2. The continuously variable transmission of claim 1, wherein the V-shaped block member comprises:

a plate portion having a radially outward surface;

a first column portion radially outwardly extending from a first lateral end of the plate portion and a second column portion radially outwardly extending from a second lateral end of the plate portion; and

a guide roller extending between the column portions for holding the metallic hoops in a position between the guide roller and the radially outward surface of the plate portion, the guide roller and the radially outward surface being provided in a substantially parallel relationship to each other.

3. The continuously variable transmission of claim 2, wherein a first longitudinal projection is provided on the first column portion and a second longitudinal projection is provided on the second column portion, and a first complementary longitudinal recess is provided on a longitudinally opposite surface from said first longitudinal projection and a second complementary longitudinal recess is provided on a longitudinally opposite surface from said second longitudinal projection.
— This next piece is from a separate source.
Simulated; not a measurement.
{"material": "amorphous SiO₂/largely crystalline HfO₂ with an oxide layer of 75% Al and 25% Ga", "family": "dipole layers between amorphous silica and largely crystalline hafnia", "design": {"dopant": "Ga", "codopant": "Al", "share": 75}, "added_cations_1e14_per_cm2": {"Al": 5.44, "Ga": 1.81}, "method": "Learned potentials made this structure. NEP89 quenched the two films, and PET-MAD relaxed them, and then, with every mass set to 25 u, melted the middle of the stack at 5000 K, held it at 3200 K for 4.5 ps, cooled it to 1400 K in 9 ps and then to 100 K, and relaxed it. r²SCAN at 500 eV (PAW, Γ point, dipole correction) then relaxed it for up to 12 steps, towards 0.12 eV/Å. Atoms tagged 0 stayed where the potentials put them, and those tagged 2 moved as one body. The undoped stacks' and crystalline oxides' values were calculated beforehand in the DFT code, with the same PAW files. A threshold shift is the vacuum step of a blank, which is the same stack with a layer of HfO₂, less this stack's.", "check_against_measurements": "This method missed its check: for six elements, differences between mean shifts were 0.32 V off, where 0.25 was allowed and predicting no change gives 0.44. That supports a large change's direction, and not its size. The other quantities are unchecked. Measured with Al alone, in other stacks: +40 mV for each 10¹⁴/cm² (Suarez-Segovia et al., IEEE Electron Device Letters), and +0.12 V for 0.56 nm of its oxide (Zheng et al., IEEE Transactions on Electron Devices, 2022). No measured shift was compared for Ga.", "limits": "There is no silicon channel, gate metal or fixed charge, and the layer was put at the interface by hand. The potentials have no explicit long-range electrostatics. PET-MAD's energies favour large dipoles more than r²SCAN's do, so it probably exaggerates differences between layers. The slab's free faces can set its gap. The melt's height is fixed by an assumed volume for each oxide, which the added thickness mostly repeats.", "note": "This is one small glass. Its step scatters from glass to glass by 0.6 to 1.2 V, depending on the layer, so only the mean of many is a prediction. A state's shares are as the DFT code divides it among the atoms, and another division would give other shares.", "zero_of_the_shifts": "The blank only adds HfO₂ to HfO₂, which should shift nothing, yet its vacuum step lies 0.26 ± 0.05 V from that of the stack with no layer, for an unknown cause. So the zero of these shifts is unsure by about that much, and those from the blank were mostly more negative than the measured ones.", "threshold_shift_of_all_cells_V": {"mean": 0.193, "standard_error": 0.076, "cells": 128, "mean_from_the_stack_with_no_layer": 0.458}, "r2SCAN": {"vacuum_step_hafnia_less_silica_eV": -1.431, "slab_gap_eV": 4.03, "highest_filled_state_shares": {"O": 0.94, "Si": 0.0, "Hf": 0.01, "Al": 0.02, "Ga": 0.03}, "lowest_empty_state_shares": {"O": 0.41, "Si": 0.0, "Hf": 0.58, "Al": 0.01, "Ga": 0.0}, "threshold_shift_V": 0.164, "largest_force_left_eV_per_angstrom": 0.055, "dopants": {"Al": {"effective_coordination_number": 4.31, "oxygen_bond_angstrom": 1.79, "share_of_its_oxygens_on_Si": 0.52, "share_of_its_oxygens_on_Hf": 0.43}, "Ga": {"effective_coordination_number": 3.85, "oxygen_bond_angstrom": 1.841, "share_of_its_oxygens_on_Si": 0.29, "share_of_its_oxygens_on_Hf": 0.57}}, "Si_O_Si_bridges": 38, "oxygens_on_one_Si": 20, "O_O_bonds": 0}, "structure_from_the_learned_potentials": {"cell_angstrom": [10.5, 10.5, 29.0], "elements": "O O Si O O O O O O Si Si O Si Si Si O O O Si O O O Si O O O Si Si O O Si O O O Si O Si O O Si O O O O O Si O Si O Si Si O O Si Si Si O O O O O Si O O O O Si Si O O O O Hf O O Hf Hf O O Hf O O O Hf O O O O O O O O O Hf O O O Hf Hf O O Hf O Hf O O Hf O Hf O Hf O O O Hf O Hf Hf O O O O O Hf Hf O Hf Hf Hf Hf O O O O O O Hf O O O O Hf O O Al Al O Al O Ga Ga O O O O O Al O O O O O Al Al", "tags": "01111011100000101111101111100001011011100010001001100011011011101101010121122121111122211211222211222111122221212111122222112112111111221122222211111111111111111111", "positions_angstrom": [[4.499, 5.243, 8.316], [2.017, 2.562, 9.974], [6.415, 5.743, 11.916], [3.791, 3.537, 14.662], [3.297, 8.416, 12.294], [5.368, 9.921, 8.146], [6.45, 6.921, 13.064], [9.971, 10.164, 11.01], [10.481, 6.001, 10.41], [0.792, 3.009, 8.966], [7.914, 2.068, 6.692], [8.447, 5.785, 8.825], [2.76, 0.124, 5.952], [0.438, 2.083, 6.181], [8.931, 6.397, 10.191], [2.792, 8.955, 5.538], [4.047, 6.528, 14.367], [8.798, 7.996, 9.902], [1.365, 6.597, 11.028], [7.901, 5.795, 11.283], [1.95, 0.068, 11.597], [0.823, 3.657, 5.797], [2.582, 9.167, 11.107], [6.05, 1.226, 10.126], [7.451, 9.853, 11.18], [0.141, 1.762, 12.346], [2.906, 3.013, 11.26], [3.788, 9.513, 8.339], [1.086, 4.467, 8.247], [6.609, 2.054, 5.687], [2.963, 7.455, 6.369], [1.391, 8.169, 10.622], [4.731, 3.863, 6.062], [8.134, 2.024, 11.564], [4.144, 5.329, 9.92], [4.02, 1.155, 5.533], [8.415, 7.448, 16.487], [9.015, 8.108, 12.434], [7.408, 9.767, 14.061], [8.201, 5.135, 7.368], [9.337, 1.757, 5.939], [6.716, 5.608, 6.799], [3.892, 8.62, 18.563], [8.079, 3.522, 7.396], [2.84, 0.066, 7.571], [6.01, 0.874, 8.561], [5.336, 6.085, 10.733], [5.057, 2.26, 6.219], [9.622, 5.495, 6.598], [9.596, 2.769, 11.571], [7.014, 0.884, 11.369], [3.342, 8.028, 7.846], [1.396, 0.926, 5.491], [5.08, 5.308, 6.786], [0.457, 0.18, 12.185], [4.851, 7.462, 18.006], [7.493, 1.018, 7.882], [3.573, 2.138, 12.498], [1.916, 3.768, 12.355], [1.676, 6.366, 6.386], [4.11, 3.84, 10.578], [5.895, 10.255, 14.005], [10.008, 3.001, 9.989], [4.261, 6.503, 5.988], [3.592, 9.559, 9.924], [1.232, 6.3, 12.624], [0.707, 5.04, 6.735], [8.857, 9.022, 11.126], [0.707, 1.94, 7.763], [2.68, 5.949, 10.279], [5.08, 1.998, 7.832], [6.045, 0.913, 12.718], [9.096, 4.759, 21.97], [0.813, 8.035, 18.59], [6.169, 7.428, 19.027], [3.845, 2.172, 23.075], [7.345, 2.173, 23.077], [7.976, 6.06, 17.28], [5.594, 6.121, 23.45], [1.242, 7.932, 16.607], [2.08, 10.341, 19.81], [8.015, 8.799, 17.278], [5.606, 4.745, 19.934], [7.329, 4.185, 16.36], [0.341, 8.895, 21.694], [9.098, 3.316, 23.499], [3.844, 8.894, 21.691], [2.822, 3.777, 17.325], [9.214, 3.436, 16.483], [3.849, 6.173, 21.491], [4.883, 0.757, 14.823], [2.14, 6.283, 16.116], [7.339, 8.893, 21.692], [9.089, 10.007, 21.977], [7.343, 6.174, 21.491], [9.09, 0.873, 23.449], [9.109, 4.849, 19.887], [0.121, 6.277, 19.417], [5.592, 10.011, 21.98], [7.349, 3.644, 21.683], [2.094, 3.314, 23.493], [0.442, 10.406, 18.743], [3.44, 0.603, 17.348], [0.773, 3.682, 16.805], [2.047, 4.903, 19.852], [0.345, 6.175, 21.49], [5.597, 4.761, 21.968], [5.594, 0.876, 23.456], [0.342, 7.418, 23.08], [9.212, 0.874, 15.624], [3.843, 7.419, 23.08], [2.613, 8.978, 15.243], [9.089, 8.562, 23.504], [5.94, 10.309, 19.72], [5.401, 2.787, 13.669], [8.766, 7.332, 19.502], [6.674, 2.068, 19.541], [0.343, 2.171, 23.074], [2.093, 6.119, 23.446], [3.847, 3.643, 21.681], [2.093, 0.872, 23.447], [0.341, 0.924, 21.49], [5.284, 7.74, 16.506], [7.605, 8.997, 19.156], [7.34, 7.418, 23.081], [5.808, 5.316, 15.662], [3.737, 5.194, 15.907], [2.093, 10.006, 21.975], [7.377, 5.692, 19.306], [3.746, 4.235, 19.122], [9.945, 7.479, 16.002], [4.732, 2.224, 19.186], [6.697, 2.801, 15.134], [9.239, 10.012, 19.775], [3.851, 0.924, 21.492], [2.093, 8.562, 23.502], [3.943, 0.093, 19.094], [7.026, 3.754, 18.261], [7.34, 0.924, 21.493], [0.345, 3.644, 21.679], [5.59, 8.565, 23.509], [2.097, 4.758, 21.968], [9.093, 6.121, 23.448], [5.596, 3.318, 23.495], [9.032, 1.74, 17.062], [5.732, 7.018, 14.898], [0.305, 5.261, 17.753], [2.346, 2.786, 13.888], [0.315, 9.917, 13.583], [3.263, 0.22, 15.617], [0.293, 0.303, 15.145], [0.148, 1.819, 17.94], [7.579, 7.299, 15.107], [0.768, 9.955, 16.805], [5.128, 8.832, 14.124], [9.666, 4.083, 12.488], [0.638, 4.746, 13.134], [4.234, 5.894, 17.97], [1.086, 3.96, 14.747], [1.919, 1.367, 14.929], [7.764, 1.234, 18.192], [6.068, 4.318, 12.63], [3.487, 8.127, 13.944], [7.748, 8.125, 13.551]]}, "structure_after_r2SCAN": {"cell_angstrom": [10.5, 10.5, 29.0], "elements": "O O Si O O O O O O Si Si O Si Si Si O O O Si O O O Si O O O Si Si O O Si O O O Si O Si O O Si O O O O O Si O Si O Si Si O O Si Si Si O O O O O Si O O O O Si Si O O O O Hf O O Hf Hf O O Hf O O O Hf O O O O O O O O O Hf O O O Hf Hf O O Hf O Hf O O Hf O Hf O Hf O O O Hf O Hf Hf O O O O O Hf Hf O Hf Hf Hf Hf O O O O O O Hf O O O O Hf O O Al Al O Al O Ga Ga O O O O O Al O O O O O Al Al", "tags": "01111011100000101111101111100001011011100010001001100011011011101101010121122121111122211211222211222111122221212111122222112112111111221122222211111111111111111111", "positions_angstrom": [[4.499, 5.243, 8.316], [2.04, 2.612, 9.973], [6.452, 5.956, 11.865], [3.9, 3.796, 14.623], [3.265, 8.525, 12.265], [5.368, 9.921, 8.146], [6.51, 7.164, 12.981], [10.021, 10.32, 10.913], [10.506, 6.133, 10.328], [0.792, 3.009, 8.966], [7.914, 2.068, 6.692], [8.447, 5.785, 8.825], [2.76, 0.124, 5.952], [0.438, 2.083, 6.181], [8.957, 6.523, 10.116], [2.792, 8.955, 5.538], [4.161, 6.791, 14.31], [8.825, 8.123, 9.798], [1.38, 6.729, 10.962], [7.941, 5.984, 11.251], [1.978, 0.213, 11.547], [0.823, 3.657, 5.797], [2.574, 9.288, 11.079], [6.032, 1.305, 10.106], [7.506, 10.002, 11.132], [0.128, 1.883, 12.328], [2.936, 3.109, 11.238], [3.788, 9.513, 8.339], [1.086, 4.467, 8.247], [6.609, 2.054, 5.687], [2.963, 7.455, 6.369], [1.383, 8.306, 10.569], [4.731, 3.863, 6.062], [8.129, 2.188, 11.519], [4.161, 5.439, 9.902], [4.02, 1.155, 5.533], [8.531, 7.779, 16.367], [9.097, 8.288, 12.336], [7.503, 10.006, 14.006], [8.201, 5.135, 7.368], [9.337, 1.757, 5.939], [6.716, 5.608, 6.799], [4.071, 9.03, 18.434], [8.079, 3.522, 7.396], [2.84, 0.066, 7.571], [6.01, 0.874, 8.561], [5.354, 6.231, 10.686], [5.057, 2.26, 6.219], [9.622, 5.495, 6.598], [9.602, 2.9, 11.558], [7.039, 1.029, 11.322], [3.342, 8.028, 7.846], [1.396, 0.926, 5.491], [5.08, 5.308, 6.786], [0.48, 0.319, 12.124], [5.004, 7.841, 17.889], [7.493, 1.018, 7.882], [3.64, 2.307, 12.509], [1.934, 3.891, 12.302], [1.676, 6.366, 6.386], [4.125, 3.964, 10.578], [5.99, 10.496, 13.964], [10.017, 3.076, 9.979], [4.261, 6.503, 5.988], [3.618, 9.618, 9.918], [1.243, 6.434, 12.551], [0.707, 5.04, 6.735], [8.913, 9.169, 11.011], [0.707, 1.94, 7.763], [2.703, 6.086, 10.23], [5.08, 1.998, 7.832], [6.093, 1.117, 12.678], [9.264, 5.227, 21.866], [0.99, 8.42, 18.491], [6.329, 7.829, 18.903], [4.012, 2.64, 22.972], [7.512, 2.641, 22.974], [8.107, 6.406, 17.186], [5.761, 6.589, 23.347], [1.356, 8.254, 16.502], [2.243, 10.762, 19.718], [8.141, 9.149, 17.134], [5.756, 5.194, 19.832], [7.466, 4.516, 16.286], [0.508, 9.364, 21.59], [9.265, 3.785, 23.396], [4.012, 9.363, 21.588], [2.942, 4.132, 17.296], [9.344, 3.787, 16.404], [4.016, 6.641, 21.388], [5.033, 1.004, 14.835], [2.259, 6.604, 16.029], [7.506, 9.362, 21.589], [9.257, 10.476, 21.874], [7.51, 6.643, 21.388], [9.258, 1.341, 23.346], [9.272, 5.28, 19.796], [0.298, 6.664, 19.315], [5.76, 10.479, 21.877], [7.517, 4.113, 21.58], [2.261, 3.782, 23.39], [0.617, 10.742, 18.63], [3.498, 0.997, 17.27], [0.897, 4.005, 16.761], [2.205, 5.347, 19.758], [0.513, 6.644, 21.387], [5.765, 5.229, 21.865], [5.761, 1.344, 23.353], [0.509, 7.886, 22.977], [9.332, 1.253, 15.456], [4.011, 7.887, 22.976], [2.744, 9.265, 15.195], [9.256, 9.031, 23.401], [6.105, 10.734, 19.618], [5.501, 3.015, 13.658], [8.927, 7.748, 19.363], [6.839, 2.41, 19.412], [0.511, 2.64, 22.97], [2.26, 6.587, 23.343], [4.015, 4.111, 21.578], [2.26, 1.34, 23.344], [0.508, 1.392, 21.387], [5.436, 8.087, 16.383], [7.776, 9.399, 19.016], [7.507, 7.887, 22.978], [5.902, 5.607, 15.63], [3.839, 5.484, 15.848], [2.26, 10.474, 21.872], [7.536, 6.098, 19.204], [3.909, 4.639, 19.06], [10.064, 7.791, 15.901], [4.902, 2.624, 19.069], [6.804, 3.098, 15.116], [9.405, 10.427, 19.655], [4.018, 1.392, 21.389], [2.26, 9.03, 23.399], [4.095, 0.494, 18.984], [7.191, 4.109, 18.195], [7.508, 1.393, 21.39], [0.513, 4.112, 21.576], [5.758, 9.034, 23.406], [2.264, 5.226, 21.865], [9.261, 6.589, 23.345], [5.763, 3.787, 23.391], [9.171, 2.068, 16.92], [5.842, 7.272, 14.817], [0.443, 5.616, 17.674], [2.461, 3.03, 13.859], [0.367, 10.064, 13.531], [3.37, 0.503, 15.558], [0.385, 0.583, 15.018], [0.29, 2.154, 17.813], [7.694, 7.555, 14.996], [0.847, 10.274, 16.689], [5.198, 9.098, 13.982], [9.682, 4.218, 12.469], [0.67, 4.889, 13.073], [4.356, 6.288, 17.885], [1.197, 4.206, 14.701], [2.023, 1.596, 14.828], [7.906, 1.559, 18.052], [6.127, 4.548, 12.613], [3.576, 8.373, 13.9], [7.821, 8.375, 13.438]]}, "run_times": ["melt and quench of 2 cells with the learned potential PET-MAD, 64 runs (164 atoms): 2,020 to 6,448 s each on 4 vCPUs (AMD EPYC, Intel Xeon).", "r²SCAN relaxation, 128 runs (164 atoms): 102 to 666 s each on 16 vCPUs (AMD EPYC, Intel Xeon).", "HSE06 single point, 4 runs (164 atoms): 408 to 1,128 s each on 16 vCPUs (AMD EPYC, Intel Xeon)."]}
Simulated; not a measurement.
{"formula": "La8GaBi5", "space_group": "I-4", "property": "Bader charges", "method": {"name": "r²SCAN+rVV10, with Bader's analysis of the density", "program": "our DFT code", "known_error": "In our tests on over 100 crystals, our DFT code's and VASP's mean charges of an element differed by 0.01 e in the median, and by about 0.3 e at most, in perchlorates, where our DFT code's match a calculation with all the electrons."}, "notes": ["A Bader charge is not an oxidation state: in a salt it's usually smaller, and in an alloy it also counts how the atoms share the space.", "Our own script averages the atoms' charges, and gives any maximum of the density on a bond between two like atoms of a non-metal or metalloid to those atoms.", "Electrons between the atoms, as in an electride, count as an atom's unless the density has a maximum there.", "The values leave out spin–orbit coupling."], "caution": "The crystal's structure or ground state is in some doubt; see the notes after the results.", "structure": {"cell": {"a": 9.748, "c": 9.875}, "sites": [["La", "8g", 0.0699, 0.1773, 0.2974], ["La", "8g", 0.0708, 0.3052, 0.9483], ["Ga", "2a", 0, 0, 0], ["Bi", "2c", 0, 0.5, 0.25], ["Bi", "8g", 0.1193, 0.2518, 0.6221]], "relaxed_in": "r²SCAN+rVV10", "starting_structure": "a calculated one from the Alexandria database"}, "values": {"mean_charges_e": {"La": 1.28, "Ga": -1.91, "Bi": -1.66}, "mean_basin_volumes_Å3": {"La": 26.6, "Ga": 36.9, "Bi": 43.9}}, "ground_state": {"method": "r²SCAN+rVV10", "program": "our DFT code", "energy_above_hull_meV_per_atom": 19, "magnetic_order": "ferromagnetic"}, "notes_on_the_results": {"notes": ["The remaining notes are on the crystal's structure and ground state.", "DFT often gives a metal weak moments that the real one lacks, so this one's may not be real."]}, "run_times": {"this_property": ["Our DFT code, r²SCAN+rVV10 single point with Bader charges (14 atoms, 192 k-points, spin-polarised): 2.4 min on 16 vCPUs (AMD EPYC)."]}}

4. The continuously variable transmission of claim 2, wherein an upper portion of said first and second column portions of the V-shaped block members contacts an upper portion an adjacent first and second column portion of an adjacent V-shaped block member, when the V-shaped block members extend between the driving pulley and the driven pulley.

5. The continuously variable transmission of claim 1, wherein said longitudinal projection comprises a first radially outward inclined surface, a second radially inward inclined surface, and a front surface connecting between a radially innermost point on said radially outward inclined surface and a radially outermost point on said radially inward inclined surface.

6. The continuously variable transmission of claim 5, wherein the front surface of said longitudinal projection is inclined.

7. The continuously variable transmission of claim 5, wherein a space is provided between an upper portion of the front surface of the plate portion of one V-shaped block member and an upper portion of a rear surface of the plate portion of a longitudinally forward positioned V-shaped block member.